I’ve argued aesthetics before. Washington, DC is lacking in that department. We’ve gone through the odd fashion sense of the town—somewhere between early 1990s and “I just don’t care.” The same is true of the city’s architecture, and I have a way out!
DC needs a fashion revolution in general. (Forget your tired, misshapen jeans. Find things that actually fit you and your body. Whatever your body type, baggy, ill-fitting clothes are fooling no one, so cherish what you’re working with).
Now, I’ll argue the same with a less important, but more difficult to change sector—architecture. I can only hope you agree. We need to alter the Buildings Height Act, inject tenacity and re-embrace the innovative thinking this city was founded on. The face of the city needs an over-hall as bad as its fashion sense. All these stopgaps are slowing down the dynamics of the town—and even out politics.
I wrote a recent blog which could be viewed as a relatively scathing review of the city’s current architecture. While past performance in the city is undoubtedly outstanding, there have been few notable additions in recent years aside from monuments. Not to downplay the heroes who these monuments memorialize, but if this city ever wants to regain its vivacious past—a town resultant from true revolution—we need to start with the façade.
There are certain times when fake it ‘til you make it actually works. Assertive posing actually makes us feel more powerful, as evidenced by Amy Cuddy’s TEDTalk. And it’s well documented that just smiling makes us happier. So why can’t the same thing work for a city? If we force a physical renovation, an architectural renaissance in town—can we also affect a more progressive, balanced government, willing to take proactive decisions?
I know, it sounds like a dream… but the plan I’ve put together to get that to happen will at the VERY least make you smile!
The first and foremost is to lighten up on the Building Heights Act that restricts buildings to 130 feet. Seriously? It’s been over a hundred years since steel frame construction really got going. Get over it—they don’t fall down! This law is so absurd that the limit is really the lesser of (a) the arbitrary height or (b) the distance to the other side of the street, as if they really REALLY thought the things would tumble down!!
I’m not saying do away with the law altogether. If nothing else, perhaps the law has some historical significance—and it does add a bit more daylight than New York. But please accept some new building applications over 15 floors. Make it a higher standard for aesthetics (yay!), so that they have to be something special. But lay off a bit, or this city is perpetually going to look like the short, fat little sister of every other big beautiful cities—yes, even Detroit.
Now that we’ve loosened the reigns on height, we have at least a slightly less tethered canvass on which to work. Now we need style. There’s one piece of architecture in DC that I’ve used as one of the two types we should be moving forward. While it’s arguably the worst stocked and curated museum on the Mall, the Native American History Museum is gorgeous. Its organic sensation features wildly spinning sandstone that reminds me of my Midwestern Childhood—where sandstone ledges and cliffs seemed to pop up around us at every turn. This building is truly revolutionary.

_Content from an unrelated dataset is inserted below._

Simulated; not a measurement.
{"material": "NiAs on Ge(111)", "family": "metallic compounds on silicon and germanium", "design": {"semiconductor": "Ge", "face": "(111)", "contact": "NiAs"}, "name": "NiAs on Ge(111)", "semiconductor": "Ge", "semiconductor_face": "(111)", "contact": "NiAs", "contact_structure": "NiAs type", "contact_space_group": "P6_3/mmc", "spin": "none, so any magnetic order is left out", "terminating_element": null, "segregated_element": null, "method": "Periodic cells of alternating semiconductor and contact, each with two interfaces and its own orientation of the contact, which takes the strain. The learned potential PET-MAD chose each cell's endings and arrangement. Our DFT code then relaxed all but the semiconductor's middle in r²SCAN (PAW, 480 eV). A barrier joins r²SCAN's Fermi level to the bulk's HSE06 band edges through the electrostatic potential in that middle, with spin–orbit coupling in the valence edge. It and the interface energy are means of the cell's two interfaces. The interface energy is against the bulk semiconductor and the strained contact, whose strain energy is the learned potential's, at the chemical potentials given, which are in the middle of any range that is left free, and against the pure element for any added atoms. That with no reservoir has each cell at the potentials that favour it least, of those that the two crystals allow. A relaxation has settled once its forces are under 0.12 eV/Å and the next step promises under 0.03 eV, or once they are under 0.35 eV/Å and two steps have gained under 0.03 eV.", "check_against_measurements": {"summary": "This method failed its comparison with measurements on such contacts. Against published barriers of 12 compound contacts on Si and Ge, half of them sputtered nitrides and most with one reading, it was 0.30 eV off (root mean square). The difference between two contacts was 0.36 eV off, which is worse than the 0.26 eV of predicting none, and had the right sign in only 7 of 18 pairs that differ by 0.2 eV or more. Three of the nitrides, including the worst miss, had an amorphous layer at the interface, which the calculation lacks, but it fails without them too. SiGe and interface energies are unchecked. So these values are this method's, and aren't known to be a real contact's.", "properties": {}}, "known_limit": "In the comparison with measurements, six of the seven contacts on Ge whose electron barriers were calculated under 0.35 eV measure 0.49 to 0.60 eV. So a low calculated electron barrier on Ge, or a high one for holes, is probably not a real contact's.", "notes": ["arsenic's chemical potential is against its layers as r²SCAN relaxed them, which lie much further apart than in grey arsenic", "every interface is clean and at 0 K; the search lets the outer 3 to 4 Å of each crystal mix, which for a reactive metal can take up most or all of the contact, as that may be only 11 Å thick", "the search is short and can miss the lowest arrangement, and the barriers have no image lowering or band bending", "the k-mesh is shifted to leave out the zone's centre, so states at a band's very edge aren't sampled; a negative barrier means that the Fermi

Obviously, I don’t want the following buildings transported all the way from their homes (or future homes). Rather, use these as inspiration for what this town could also have. Each one is different, tactile, and they feels like someone, not something—and for God’s sake, they’re not big f*#$^%# boxes!!
This first one is in the hills surrounding the mountain city of Monterrey, Mexico. Designed by Rojkind Arquitectos, it’s multiple layers are all disjointed, a technique which provides more than a plain façade. Arguably, this simple format may be one of the more cost-effective ways of making a more creative space.
Now this building, designed for Vancouver, is the second direction DC needs to go towards. It is the opposite of the organic feel of the Native American Museum, but just as important. Designed by Bruo Ole Scheeren, it breaks up cubic spaces with different cubes. In fact, it is the anti-cube.
Along the same veins is the new proposal for Two World Trade Center. Again, the cube in the anti-cube. Yes, yes, I know I’m dreaming to think that this would ever get built in DC—but use it as inspiration, people.
Thomas Heatherwick‘s new education building in Singapore will be right in line with DC’s Native American History Museum. It’s organic, yet solid. It’s smooth, yet formidable. It’s a paradox, but it’s gorgeous.
The next one is called the “Silk Building,” presumably after China’s famous Silk Road? I don’t know—but it’s certainly along the former trade route in China. This one IS a box—but it breaks open to show something spectacular. Imagine if every boring box building in DC had a surprise inside?!
This little Mediterranean beauty caught my attention for (a) also being a cube, and (b) for being adorable. Now, I’m a dude—I don’t usually use that word, much less to describe a space to hang your hat. But you look at something that’s called the Sunflower House, and tell me it ain’t just that. It’s cubic—but hardly made for a cube.
So, while these may seem like some extreme examples, you’ve got to fight fire with fire. Washington DC, while it’s stubby buildings may be romanticized, does need some spice. These are two recipes to break that mold. The organic, and the anti-cube. Now go make it happen!